Find the maximum value of E(x,y) [closed]
First of all, as KingW3 said, we can assume $x \ge y$ without loss of generality since $E(x, y) = E(y, x)$. Which gives
$$E(x, y) = xy + x = x(y+1)$$
Then, I agree on the trigonometric approach, and because $x^2 + y^2 = 1$, I suggest to replace $x$ with $\cos(\theta)$ and $y$ with $\sin(\theta)$, which permits to reduce E(x, y) to only one variable, the angle. Let's call $f(\theta) = E(\cos(\theta), \sin(\theta))$.
$$f(\theta) = \cos(\theta)(\sin(\theta) + 1)$$
Our goal is thus to maximize $f(\theta)$, which we can do with calculus.
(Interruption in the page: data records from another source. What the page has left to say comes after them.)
# Surrogate-model predictions for known or invented materials (not calculations)

crystal & symmetry & method & elastic constant C$_{33}$ [GPa] \\
\hline
orthorhombic yttrium rhenium carbide Y$_{2}$ReC$_{2}$ & Pnma & ML-DFT (r2SCAN) & 248 \\
tetragonal Hf$_{2}$AuCu intermetallic & P4/mmm & ML-DFT (r2SCAN) & 191 \\
triclinic promethium iron oxide PmFeO$_{3}$ & P-1 & ML-r²SCAN+U & 242 \\
orthorhombic scandium rubidium sulfide ScRb$_{2}$S$_{4}$ & Imma & ML-DFT (r2SCAN) & 48 \\
NbMoNi14 & P4/mmm & ML-DFT (r2SCAN) & 302 \\
CaSr4 & Imma & ML-DFT (r2SCAN) & 21 \\
tetragonal MgRh$_{2}$In$_{2}$ intermetallic & P4/mbm & ML-DFT (r2SCAN) & 193 \\
SbV3Se8 & C2 & ML-r²SCAN+rVV10 & 70 \\
BaCaMnGaO5 & C2 & ML-r²SCAN+U & 212 \\
LaRh4Sn3 & P4/mmm & ML-DFT (r2SCAN) & 158 \\
orthorhombic Sc$_{2}$SnBe$_{2}$ intermetallic & Amm2 & ML-DFT (r2SCAN) & 158 \\
InSnHfF6 & P-3m1 & ML-r²SCAN+U+rVV10 & 14 \\
tetragonal YSb$_{2}$O$_{4}$Br & P4/mmm & ML-DFT (r2SCAN) & 80 \\
orthorhombic strontium arsenide SrAs$_{4}$ & Cmcm & ML-DFT (r2SCAN) & 74 \\
orthorhombic W$_{2}$AlPt$_{3}$ intermetallic & Pmm2 & ML-DFT (r2SCAN) & 497 \\
LiRh2Ge2 & P4/mbm & ML-DFT (r2SCAN) & 249 \\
Estimates from a network trained on simulations for real and hypothetical materials (not first-principles results):

crystal  symmetry  case  theory  result
Ni6SnSi  P4/mmm  (111) surface  ML-RPBE  adsorption energy of O by RPBE 0.11 eV
Sr₂Ga₃Si₄  C2/m  (100) slab  ML-RPBE  adsorption energy of S by RPBE -1.40 eV
FeCo₅In₄  P4/mmm  (110) slab  ML-RPBE  adsorption energy of S by RPBE -1.86 eV
Ni₁₇Ge₃Bi₃P₂  P1  (100) slab  ML-RPBE  adsorption energy of O by RPBE 0.83 eV
Nb₂HfSeO₆  Pbcn  (001) slab  ML-r2SCAN meta-GGA  adsorption energy of Cl by r2SCAN 0.19 eV
AcLaTi₁₄N₁₆  I4̄m2  (102) slab  ML-RPBE  adsorption energy of C by RPBE 2.42 eV
Hf15Zr5C4N16  Immm  (011) surface  ML-r2SCAN meta-GGA  adsorption energy of H by r2SCAN -0.64 eV
MgTiZnGa  Pmmm  (111) surface  ML-RPBE  adsorption energy of H by RPBE -0.54 eV
Ca2ZnAsN  P21/m  (100) surface  ML-r2SCAN meta-GGA  adsorption energy of F by r2SCAN -1.54 eV
Mg₃Ir₂Pt₂CdSb₄  Pm  (100) slab  ML-RPBE  adsorption energy of CO by RPBE -1.41 eV
Ba₃CaO₄  R3̄  (112̄6) slab  an ML model of the study of adsorption in HSE06+D4 (starting from r2SCAN+rVV10's structures)  adsorption energy of H by HSE06+D4 0.06 eV
PtGe  Pnma  (011) surface  ML-BEEF-vdW, on RPBE's structures  adsorption energy of H by BEEF-vdW -0.10 eV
# ML estimates for possibly hypothetical materials (not first-principles results)

CuCo2Te4 (space group C2/m) / ML-DFT (r2SCAN) / cohesive energy with spin-orbit coupling 3.12 eV/atom
C-terminated Ti3AlC(111)–Zn(0001) interface / ML-r2SCAN+rVV10 / spacing 1.56 Å
Ra8Sb5F (space group I-4) / ML-hybrid DFT (HSE06) / predicted least direct gap 1.26 eV
LiAlSi2C7 (space group F-43m) / ML-r2SCAN shifted to the HSE06 gap / efficiency of an ideal solar cell 0.5 μm thick by direct absorption 8.1 %
Na5GeAs3 (space group P2_1/c) / ML-r2SCAN+rVV10 / highest longitudinal phonon frequency at gamma 283 cm-1
CaLaCuSe3 (space group Cmcm) / ML-r2SCAN+rVV10 / distance to the next valence band 0.001 eV
SrLa2Au (space group Cmcm) / ML-DFT (r2SCAN) / formation energy with spin-orbit coupling -0.42 eV/atom
Y2ZnNi5Ir2 (space group P-3) / ML-DFT (r2SCAN) / reflectance (dip in reflectance) 54.5 %
AgSmCoUO6 (space group P21) / ML-r2SCAN+U+rVV10 (remark: 4f moments left out) / magnetisation 0.008 T
YFe2As3 (space group I4/mmm) / ML-r2SCAN+rVV10 / volume 17.8 Å³ per atom
BaZnAs2O7 (space group P1) / ML-r2SCAN+U / Young's modulus 75 GPa
Ba2Bi2O2S3 (space group C2/m) / ML-DFT (r2SCAN) / mean phonon frequency 180 cm-1
Pd7Bi2 (space group P4_2/mnm) / ML-DFT (r2SCAN) / least unscreened plasma energy over polarisations 3.30 eV
Nb2Pt5GaB2 (space group P4/mbm) / ML-DFT (r2SCAN) / unscreened plasma energy of free electrons 3.71 eV
LaZn10Sn (space group Amm2) / ML-DFT (r2SCAN) / least unscreened plasma energy over polarisations 3.96 eV
ordered CuSe0.2S0.8 (space group P-1) / ML-r2SCAN+rVV10 / elastic constant (C66) 24.0 GPa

We first search for $f'(\theta)$
$$f'(\theta) = -\sin(\theta)(\sin(\theta) + 1) + \cos(\theta)\cos(\theta)$$
So $f'(\theta) = \cos(\theta)^2 -\sin(\theta)^2 - \sin(\theta)$ and we know that $\cos(\theta)^2 = 1 - \sin(\theta)^2$, allowing us to rewrite
$$f'(\theta) = 1 - \sin(\theta)^2 - \sin(\theta)$$
From there, we want to search for $f'(\theta) = 0 \Leftrightarrow 1 - \sin(\theta)^2 - \sin(\theta) = 0$. Then, even if it not obvious right away, we can try to factorize what we just obtained, which can be done in the following way:
$$f'(\theta) = -(\sin(\theta) + 1)(2\sin(\theta) - 1)$$
So we want at least one of the two parts to be 0 for the overall to be 0. But, since we want $x \ge 0$ and $y \ge 0$, on the range from $0$ to $2\pi$ we must have $0 \ge \theta \ge \frac{\pi}{2}$, and that means that $\sin(\theta) + 1$ has no solution over that range. Our problem thus reduces only to
$$2sin(\theta) - 1 = 0 \Leftrightarrow \sin(\theta) = y = \frac{1}{2}$$
From there, we deduce
$$x^2 + y^2 = 1 \Leftrightarrow x = \sqrt{1 - y^2} = \sqrt{1 - \frac{1}{4}} = \frac{\sqrt{3}}{2}$$
And with this, we obtain our final solution,
$$\max(E(x, y)) = E\left(\frac{\sqrt{3}}{2}, \frac{1}{2}\right) = \frac{\sqrt{3}}{2}\times \left(\frac{1}{2} + 1\right) = \frac{3\sqrt{3}}{4}$$